A video clip from the 大象传媒 Wales programme 'Treasure House', featuring information about the Davies Sisters' art collection at Gregynog, and their inheritance.
Voiceover - Griff Rhys Jones
"Gwendoline and her sister Margaret, or Daisy, bought Gregynog in 1920. It was the perfect backdrop for their art collection."
Dr Glyn Tegai Hughes:
"If you were shown round by Miss Daisy. I think you were told how they acquired them and when, and that was about it. I think that Gwen was perhaps a bit more forthcoming about their quality. But the business about their just being dotted around on the walls was extraordinary. The only security was the chauffeur, Ted Walters, who lived in Middle Lodge. If a strange car came up the drive, he would come up to see what was going on. That was the security."

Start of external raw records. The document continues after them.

Calculated properties

Ga2InAs3 in P3m1; PBEsol (remark: doubtful); elastic stiffness c44 30.82 GPa; Poisson's ratio νH in the Hill approximation 0.284; HV (empirical estimate) 4.785 GPa; longitudinal acoustic velocity (polycrystalline average) 4.411 km s⁻¹; isotropic aggregate VS 2.422 km s⁻¹; elastic Debye temperature θD 276.6 K
TiSi3O8 in C2/m; LDA; direction-averaged hole mass mh (harmonic mean) 1.534 mₑ
Sn2NiCu4Ag in R3m; PBEsol; a 4.325 angstrom; cell parameter along the c axis 21.31 angstrom; crystallographic density Dx 9.498 g cm⁻³; average distance from each atom to its closest neighbor 2.571 angstrom
AlRbO2 in Fd-3m, +1.6% biaxial strain parallel to (111); PBE; calculated band-gap energy 3.21 eV
Mo in Fm-3m; PBEsol; near-Fermi-level density of states (DOS, window half-width ≈ 0.2 eV) 1.298 states/eV per atom; Fermi-surface average of vF 5.376 10⁵ m/s
BiMg14LiO16 in P4/mmm, +1% biaxial strain parallel to (001); PBEsol; a 8.669 angstrom; cell parameter along the c axis 4.289 angstrom; crystallographic density Dx 4.184 g cm⁻³; average distance from each atom to its closest neighbor 2.068 angstrom; shortest Li–neighbor distance in the first coordination shell 2.144 angstrom; d_max from Li to its first coordination shell 2.222 angstrom
InAuNI in R3m; r2SCAN+D3(BJ); E_f 0.36 eV per atom
infinite-layer CuCaO2; PBE; E_f -1.74 eV per atom
Nb in Im-3m; MEAM (force field); Hill shear modulus 31.96 GPa; E_VRH 90.32 GPa; elastic stiffness c11 243.1 GPa; elastic stiffness c12 138.1 GPa; elastic stiffness c44 22.66 GPa [measured: shear modulus 37.27 GPa (bcc), Young's modulus 104.9 GPa (bcc), C11 247 GPa (bcc), C12 134.5 GPa (bcc, single crystal, 300 K, adiabatic), C44 28.2 GPa (single crystal)]
Ni7Pd2Fe2Mn in P4mm, +1% biaxial strain parallel to (001); PBEsol; calculated band-gap energy 0.00 eV
ordered Hg0.5Zn0.5S in P3m1; PET-OMat-S (machine-learned potential); E_f -0.43 eV per atom
SnNa4O4 in P-1; PBE0@PBE; calculated band-gap energy 4.39 eV
Ni3Lu2Si5 in Ibam; PBE; calculated gap between occupied and unoccupied bands at the sampled k-points (may overestimate the band gap, reported as 0 below 0.1 eV) 0.00 eV
CrHf in P-6m2; MACE-MPA-0 (machine-learned potential); E_f 0.42 eV per atom
Co3VGeSi3 in R3; MACE-MPA-0 (machine-learned potential); Hill shear modulus 90.30 GPa; E_VRH 234.5 GPa; elastic stiffness c11 316.1 GPa; elastic stiffness c12 136.5 GPa; elastic stiffness c13 133.0 GPa; elastic stiffness c33 310.8 GPa
ordered CdS0.5Se0.5 in Pm; PET-MAD-S 1.6 (machine-learned potential); volume 27.0 Å^3/atom
PtS2, 2D sheet; r2SCAN; lowest zone-center optical phonon frequency (negative if imaginary) 299.4 cm⁻¹
ordered SnS0.5Se0.5 in R-3m, -1.5% biaxial strain parallel to (11-20); PBEsol; cell parameter along the c axis 19.93 angstrom; crystallographic density Dx 5.893 g cm⁻³; average distance from each atom to its closest neighbor 2.858 angstrom; shortest S–neighbor distance in the first coordination shell 2.835 angstrom; d_max from S to its first coordination shell 2.881 angstrom; strain perpendicular to the (11-20) plane 1.252 %
AlB7As8 in Pmm2; r2SCAN+D3(BJ); crystallographic density Dx 3.764 g cm⁻³; average distance from each atom to its closest neighbor 1.975 angstrom; a 3.437 angstrom; cell length b 14.94 angstrom; cell parameter along the c axis 6.032 angstrom; average distance from the As site to the atoms in its nearest-neighbour shell 1.979 angstrom
2H-AlN, strained +1.5% in shear between [0001] and [1-100]; MEAM (force field); energy relative to the unstrained structure 0.506 meV/atom; shearing stress (τ) 1.036 GPa
Ge2PbC3, sheet; r2SCAN; near-Fermi-level density of states (DOS, window half-width ≈ 0.2 eV) 0.158 states/eV per atom
T-TaYO4; HSE06; calculated smallest valence-to-conduction band gap at the same k-point 6.258 eV [measured: TaYO4 (C2/c): optical gap 5.0 eV (single crystal, absorption edge from Tauc plots of polarized transmittance)]
SrZrO3 in Imma; HSE06@PBE; calculated band-gap energy 5.52 eV
AlInAsSb in P3m1; PBE; E_f -0.18 eV per atom
NaCl-type BAs; PW91; near-Fermi-level density of states (DOS, window half-width ≈ 0.2 eV) 0.397 states/eV per atom; Fermi-surface average of vF 12.16 10⁵ m/s
zinc-blende GaSb in F-43m, on the lattice of GaBi; r2SCAN+D4; bulk modulus 32 GPa [measured: unstrained GaSb (F-43m): bulk modulus 56 GPa (polycrystal, 298 K)]
Ta2CN in P-6m2; BLYP; near-Fermi-level density of states (DOS, window half-width ≈ 0.2 eV) 0.538 states/eV per atom; Fermi-surface average of vF 3.778 10⁵ m/s
Mo3WS4Se4 in P3m1, uniaxially strained by -3% along [11-20]; PBE+D3(BJ); calculated smallest valence-to-conduction band gap at the same k-point 1.167 eV
MoCo in Pm-3m; revTPSS; total magnetic moment per atom 1.08 μB/atom
Nb2AuCuSi4 in P-4m2; PET-MAD-S 1.6 (machine-learned potential); bulk modulus 146 GPa
VOF3 in Pnc2, -1.5% biaxial strain parallel to (100); PBE+D3(BJ); volume 13.4 Å^3/atom [measured: unstrained VOF3 (P21/c): volume 13.02 Å³/atom (183 K, diffraction)]
NbTiN2 in P2/m; PBEsol (remark: doubtful: it includes the strain energy of another functional's geometry); E_f -1.79 eV per atom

"One has to recognise that they were Welsh Presbyterians, without any tradition of lavishness certainly. They were not sophisticated aristocrats as it were, certainly in anything like a Bloomsbury sense."
Voiceover - Griff Rhys Jones
"The sisters didn't just indulge their refined tastes. Some of their money was spent looking after malnourished girls, and running a frontline canteen during the First World War."
Gregynog became a centre for the arts, with its own printing press. But the sisters' best decision was to donate their art collection to the museum."
Dr Glyn Tegai Hughes:
"Particularly in the case of Gwen, it was a very strong feeling that they should put back into the community, perhaps in some ways particularly the South Wales community, some of the wealth that had been drawn out from there, as it were, by their Grandfather with the coal mines, and Barry Docks, and so on."
Voiceover - Griff Rhys Jones
"Orphaned at 14 and 16 years of age, the girls each inherited half a million pounds. An immense sum then, and more of a burden than it might seem."